If the general partner withdrawing a portion or all of the value of his/her capital account in the partnership desires an immediate payment in cash, the partnership at its earliest convenience may pay eighty percent (80%) of the estimated value of his/her capital account and settle the balance in accordance with the valuation and payment procedures set forth in paragraphs 22 and 27.
Where securities are transferred, the partnership shall select securities to transfer equal to the value of the capital account or a portion of the capital account being withdrawn (i.e., without a reduction for broker commissions). Securities shall be transferred as of the date of the Group's valuation statement prepared to determine the value of that partner's capital account in the partnership. The Group's broker shall be advised that ownership of the securities has been transferred to the general partner as of the valuation date used for the withdrawal.

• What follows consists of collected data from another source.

Relaxed structures: C2/c Li3TaO4(001) on F-43m CdS(100)

1 cell of Li3TaO4(001) on 2 of CdS(100), with [110] along [001]; the film is strained by −1.7% and −2.0% in the plane and +1.9% along its normal. The learned potential PET-MAD placed the film on the substrate, for up to three pairs of terminations. DFT then relaxed up to 6 Å on each side of the interface, with the rest of the substrate held and the rest of the film rigid, and the same atoms of each slab alone.

The strained slab of C2/c Li3TaO4(001) alone (30 Li, 40 O and 10 Ta atoms), relaxed in r2SCAN+rVV10:
80
Lattice="4.1451 4.1451 0 -4.1451 4.1451 0 0 0 33.6" pbc="T T F"
O 0.015 3.555 6.775
O 4.097 4.16 6.835
Li -1.887 3.938 7.011
Li 2.03 4.007 6.983
Li -0.15 6.354 7.249
Ta 0.211 1.8 7.402
O -2.064 5.952 7.374
O 2.129 5.987 7.485
O -0.05 1.862 9.312
Li -1.908 5.898 9.436
O 0.042 6.053 9.389
Ta 1.904 6.136 9.396
O -2.073 3.861 9.523
Li -0.1 4.015 9.531
O 2.08 4.05 9.603
Li 0.004 8.116 9.672
O 2.088 5.922 11.428
Li -0.029 1.888 11.52
O -2.08 6.102 11.521
Ta 1.931 3.828 11.571
O 0.056 3.942 11.605
Li -1.949 4.065 11.555
Li -0.067 5.968 11.672
O -0.088 8.086 11.69
O 2.171 3.985 13.549
O -2.139 3.959 13.62
Li 2.14 6.102 13.582
O 0.023 1.828 13.716
Li -0.153 3.827 13.672
Ta -4.009 4.104 13.662
Li -2.057 6.045 13.765
O -0.015 6.133 13.786
O -0.006 8.007 15.643
O -0.005 4.03 15.713
Li 2.083 3.952 15.664
Li -0.15 2.041 15.757
Li -2.005 3.905 15.844
Ta 0.141 5.901 15.767
O 2.011 6.009 15.808
O -1.98 6.024 15.882
O -0.093 6.05 17.742
O 0.061 1.925 17.82
Li -0.072 8.177 17.777
Ta 1.931 2.031 17.857
O 2.079 3.901 17.911
Li 2.219 5.899 17.866
Li -0.01 3.983 17.96
O -2.071 4.068 17.98
O -2.058 5.941 19.837
Li -0.021 6.035 19.859
O 2.044 6.104 19.908
Li -0.067 1.835 20.04
Ta -2.213 3.829 19.961
Li 2.223 4.114 19.951
O 0.063 8.119 20.007
O -0.099 3.946 20.077
O -1.986 3.988 21.931
O 2.015 3.991 22.012
Li -2.001 6.114 21.952
Ta 0.139 4.104 22.052
O 0 5.976 22.102
Li 2.102 6.041 22.096
Li -0.132 8.007 22.066
O -0.016 2.012 22.183
Li -2.086 3.958 23.946
O -0.01 3.882 24.015
Li 2.171 3.915 24.104
O -0.002 8.215 24.096
Ta 0.168 1.798 24.217
O -2.114 6.022 24.229
Li -0.178 6.182 24.18
O 2.122 6.074 24.302
O -0.053 1.942 26.128
O -0.019 6.117 26.241
Ta 1.85 6.132 26.21
Li -1.925 5.723 26.356
Li 0.038 3.924 26.597
Li 3.953 3.995 26.577
O -2.026 3.771 26.781
O 2.055 4.369 26.823

The interface (16 Cd, 30 Li, 40 O, 16 S and 10 Ta atoms), relaxed in r2SCAN+rVV10:
112
Lattice="4.1451 4.1451 0 -4.1451 4.1451 0 0 0 56" pbc="T T F"
Cd 0.002 8.282 6.534
S -1.817 4.143 6.735
S 1.823 4.144 6.738
Cd -2.072 2.071 8.228
Cd -2.072 6.214 8.226
S 0.001 2.061 9.711
S 0 6.23 9.71
Cd 0 0 11.16
Cd 0 4.145 11.16
S -2.072 4.145 12.626
S 2.072 4.145 12.626
Cd -2.072 2.072 14.091
Cd 2.073 2.073 14.091
S 0 2.072 15.557
S 0 6.218 15.557
Cd 0 0 17.023
Cd 0 4.145 17.023
S -2.072 4.145 18.488
S 2.072 4.145 18.488
Cd -2.072 2.072 19.953
Cd 2.072 2.072 19.953
S 0 2.072 21.419
S 0 6.218 21.419
Cd 0 0 22.884
Cd 0 4.145 22.884
S -2.059 4.134 24.338
S 2.057 4.135 24.337
Cd -2.063 6.204 25.803
Cd 2.029 6.202 25.802
S -0.014 6.516 27.245
S -0.014 1.806 27.292
Cd -0.028 4.193 27.732
O 0.031 3.829 29.907
Li -0.079 6.248 29.996
O 0.025 8.235 30.047
Ta 0.174 1.818 30.075
Li 2.157 3.912 30.128
O -2.104 6.034 30.079
Li -1.987 4.003 30.22
O 2.192 6.067 30.201
O -0.031 1.919 32.012
Li 0.021 3.975 32.048
Ta 1.948 5.928 32.143
O 0.089 6.049 32.111
O 2.094 4.054 32.199
Li -1.903 6.194 32.16
Li -0.021 8.083 32.189
O -2.041 3.888 32.277
O -2 2.009 34.128
Li 0.107 1.973 34.187
Li 1.994 3.843 34.249
O -2.016 5.987 34.205
O -0.016 3.994 34.305
Ta -1.883 4.117 34.256
Li 0.052 6.074 34.337
O 0.146 8.118 34.378
O -2.125 3.975 36.233
Li 0.199 3.831 36.346
O 2.189 3.976 36.303
Li 2.111 6.063 36.254
O 0.022 1.847 36.397
Ta 4.06 4.122 36.356
Li -2.082 6.12 36.433
O 0.038 6.146 36.472
O 0.064 8.033 38.332
Li -1.955 3.909 38.367
O 0.084 4.042 38.41
Ta 0.19 5.912 38.447
Li -0.088 2.055 38.456
Li 2.141 3.971 38.549
O 2.06 6.06 38.501
O -1.919 6.054 38.57
O -0.045 6.068 40.427
Li 0.049 8.105 40.449
O 0.117 1.88 40.498
Li -1.872 2.059 40.54
Li -0.006 3.914 40.63
O -2.013 4.044 40.597
Ta -2.158 5.913 40.551
O 2.104 3.881 40.666
O -1.998 6.152 42.528
Ta 2.265 4.117 42.642
O 2.121 5.987 42.599
Li 0.118 6.121 42.562
Li 0.061 1.924 42.744
Li -2.156 3.828 42.651
O -0.01 8.149 42.695
O 0.149 3.965 42.766
O 2.034 3.973 44.617
Li -2.039 6.063 44.644
O -1.963 3.996 44.697
Ta -0.087 4.113 44.742
O 0.04 5.987 44.791
Li 2.066 6.126 44.777
Li 0.185 8.011 44.758
O 0.03 2.018 44.876
Li 2.249 3.938 46.625
O 0.054 3.899 46.704
Li -2.027 3.969 46.792
O -4.056 4.083 46.798
Ta 0.23 1.815 46.909
O -2.056 6.091 46.915
Li -0.115 6.184 46.87
O 2.182 6.036 46.991
O 0.004 1.972 48.818
O 0.031 5.965 48.926
Ta 1.899 5.984 48.901
Li 2.271 2.282 49.044
Li -0.183 3.977 49.245
Li -4.039 4.073 49.305
O -2.075 3.605 49.517
O 2.228 4.22 49.485

The strained slab of C2/c Li3TaO4(001) alone (30 Li, 40 O and 10 Ta atoms), relaxed in r2SCAN+rVV10:
80
Lattice="4.1451 4.1451 0 -4.1451 4.1451 0 0 0 33.6" pbc="T T F"
O -0.066 0.08 6.805
O 0.096 3.599 6.766
Li -1.79 3.978 7.015
Li 2.057 4.081 6.951
Li -0.1 6.43 7.247
Ta 0.263 1.84 7.394
O -2.016 5.957 7.372
O 2.163 6.116 7.479
O -0.014 1.892 9.304
Ta 1.936 5.957 9.386
O 0.078 6.086 9.385
Li -1.872 6.176 9.429
Li 0.052 3.961 9.521
O 2.077 4.08 9.507
O -2.035 3.894 9.6
Li -0.079 8.084 9.69
O -2.009 2.014 11.422
Li 0.097 1.972 11.527
O -2.021 5.982 11.52
Li 1.987 3.861 11.554
O -0.015 3.993 11.606
Ta -1.89 4.107 11.565
Li 0.064 6.058 11.664
O 0.131 8.118 11.687
O -2.135 3.971 13.546
O 2.178 3.972 13.615
Li 2.1 6.059 13.567
O 0.012 1.843 13.71
Li 0.189 3.827 13.659
Ta 4.049 4.118 13.669
Li -2.092 6.116 13.746
O 0.027 6.142 13.785
O 0.053 8.029 15.644
Li -1.965 3.905 15.68
O 0.073 4.038 15.722
Li -0.099 2.051 15.768
Ta 0.179 5.908 15.759
O 2.049 6.056 15.813
Li 2.131 3.967 15.862
O -1.93 6.05 15.882
O -0.056 6.064 17.739
O 0.106 1.876 17.81
Li 0.038 8.101 17.761
Li -1.883 2.055 17.853
Li -0.017 3.91 17.942
O -2.023 4.04 17.909
Ta -2.169 5.909 17.863
O 2.094 3.877 17.979
O -2.009 6.148 19.84
O 2.111 5.983 19.912
Li 0.108 6.117 19.874
Li -2.167 3.824 19.964
Ta 2.255 4.113 19.954
O -0.021 8.145 20.007
Li 0.051 1.919 20.057
O 0.139 3.961 20.078
O 2.023 3.969 21.93
O -1.974 3.992 22.009
Li -2.05 6.059 21.956
Ta -0.098 4.109 22.055
O 0.03 5.983 22.103
Li 2.055 6.122 22.09
Li 0.174 8.007 22.071
O 0.019 2.014 22.189
Li 2.238 3.934 23.937
O 0.044 3.894 24.016
Li -2.038 3.965 24.105
O -4.066 4.079 24.111
Ta 0.219 1.811 24.222
O -2.067 6.087 24.227
Li -0.126 6.18 24.183
O 2.172 6.032 24.304
O -0.007 1.968 26.13
O 0.021 5.96 26.239
Ta 1.888 5.98 26.213
Li 2.26 2.278 26.356
Li -0.194 3.973 26.557
Li -4.049 4.069 26.618
O -2.085 3.601 26.83
O 2.217 4.216 26.797

The interface (16 Cd, 30 Li, 40 O, 16 S and 10 Ta atoms), relaxed in r2SCAN+rVV10:
112
Lattice="4.1451 4.1451 0 -4.1451 4.1451 0 0 0 60.48" pbc="T T F"
S 1.972 4.136 7.436
Cd 2.097 2.537 9.195
Cd 2.101 5.748 9.183
S 0.008 2.068 10.598
S 0.016 6.221 10.594
Cd -4.126 4.144 12.071
Cd -0.021 4.146 12.066
S -2.072 4.145 13.524
S 2.072 4.145 13.524
Cd -2.072 2.072 14.99
Cd 2.073 2.073 14.99
S 0 2.072 16.455
S 0 6.218 16.455
Cd 0 0 17.921
Cd 0 4.145 17.921
S -2.072 4.145 19.386
S 2.072 4.145 19.386
Cd -2.072 2.072 20.852
Cd 2.072 2.072 20.852
S 0 2.072 22.317
S 0 6.218 22.317
Cd 0 0 23.783
Cd 0 4.145 23.783
S -2.072 4.145 25.248
S 2.072 4.145 25.248
Cd 2.075 2.075 26.683
Cd 2.074 6.198 26.746
S 0.039 2.169 28.185
S -0.034 6.331 28.185
Cd -0.38 4.36 29.624
Cd -3.759 4.364 29.662
S -2.055 3.331 30.99
O -4.012 4.029 33.309
O -0.172 4.045 33.368
Li 2.098 3.916 33.528
O -2.093 6.058 33.499
Li -0.051 6.156 33.531
Li 0.007 2.02 33.585
Ta -2.098 4.185 33.557
O 2.082 6.169 33.701
O -2.105 3.979 35.49
Li -0.029 4.019 35.537
O 2.048 4.085 35.587
Ta 1.928 5.947 35.626
Li -1.947 6.243 35.646
O 0.054 6.104 35.679
Li -0.059 8.127 35.683
O -0.111 1.955 35.762
O -1.989 2.001 37.617
Ta 0.118 2.117 37.74
Li -2.025 4.107 37.689
Li -0.154 5.998 37.735
O -2.157 6.13 37.692
O -0.005 3.985 37.787
Li 2.073 4.053 37.835
O 4.119 4.146 37.865
O -0.023 1.876 39.72
Li 2.066 6.112 39.741
Li -0.167 4.2 39.834
O -0.022 6.19 39.79
Ta 0.124 8.061 39.843
O -2.151 4.024 39.884
Li -2.022 6.064 39.92
O 2.148 4.039 39.959
O 4.035 4.065 41.819
Li -0.089 2.046 41.854
Li -1.943 3.913 41.943
O 0.044 4.085 41.897
Ta 1.914 4.191 41.934
Li -0.027 6.142 42.037
O 2.062 6.061 41.988
O 2.057 2.082 42.057
O 2.071 3.956 43.914
Li -0.038 8.195 43.936
Li -1.939 2.129 44.027
O -2.118 4.118 43.985
Ta -2.23 5.988 44.038
O 0.046 1.988 44.084
Li -0.084 3.995 44.117
O -0.116 6.106 44.153
Li 2.123 4.119 46.049
O -1.991 6.148 46.015
Li -0.17 1.845 46.138
O 1.99 6.122 46.086
Ta 0.119 6.266 46.129
Li -2.074 4.062 46.231
O 0.006 8.136 46.182
O -0.033 4.15 46.253
O -0.025 6.035 48.105
Li -2.08 6.107 48.131
O -0.002 2.038 48.184
Ta 0.115 3.914 48.229
Li 4.013 4.186 48.245
O 1.989 4.042 48.278
Li 2.128 6.067 48.264
O -1.979 4.031 48.364
Li -0.059 6.25 50.112
O -0.099 4.055 50.191
Li -0.029 1.974 50.279
O -4.06 4.09 50.286
Li 2.187 3.885 50.357
Ta -2.183 4.231 50.396
O -2.052 6.09 50.402
O 2.038 6.183 50.478
O -2.026 4.005 52.305
O 1.967 4.032 52.413
Ta 1.986 5.9 52.388
Li -1.716 6.272 52.531
Li -0.021 3.818 52.732
Li -4.07 4.107 52.792
O -0.393 1.926 53.005
O 0.222 6.229 52.972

27. Debt. At no time will the total debt of the partnership exceed an amount equal to 50% of the assets of the partnership.

28. Officers. Refer to the Bylaws for details about duties and assignment. Other Officers include, but are not limited to, the Vice President, Treasurer, and Secretary. It is not necessary for each position to be filled at any time (other than the Advisor/President Position), and one person may hold more than one position. Officers shall serve a term indefinitely, at the discretion of the Advisor who shall serve that term for the duration of the partnership. No general partner may be under the age of eighteen (18) years old.

29. Recognition of Risks. Every investment involves a certain element of risk. By signing this agreement, each partner states that he/she understands and accepts these risks, and understands that no returns are guaranteed, and that investments may lose value, and are not insured.

30. Amendments. The partnership may, at any time, amend this partnership agreement by a two-thirds majority vote of the general partners, with the exception of this paragraph (Paragraph 31), which will require a unanimous vote.

31. Forbidden Acts: No partner shall:
(a) Have the right or authority to bind or obligate the partnership to any extent whatsoever with regard to any matter outside the scope of the partnership purpose.
(b) Except as provided in paragraph 17, without the unanimous consent of all the other general partners, assign, transfer, pledge, mortgage or sell all or part of his/her interest in the partnership to any other partner or other person whomsoever, or enter into any agreement as the result of which any person or persons not a general partner shall become interested with him/her in the partnership.
(c) Use the partnership name, credit or property for other than partnership purposes.
(d) Do any act detrimental to the interests of the partnership or which would make it
impossible to carry on the business or affairs of the partnership.
(e) Under any circumstances offer possible membership rights to any individual or group
without the unanimous approval of the partnership.

31. Place of business. The partnership's principle place of business is in the state of Maryland, though operations and communications are primarily conducted online.


This Agreement of General Partnership hereby declared and shall be binding upon the respective heirs, executors, trustees, administrators and personal representatives of the parties.

The parties have caused this Agreement of General Partnership to be executed on the dates indicated below, effective on the date indicated above.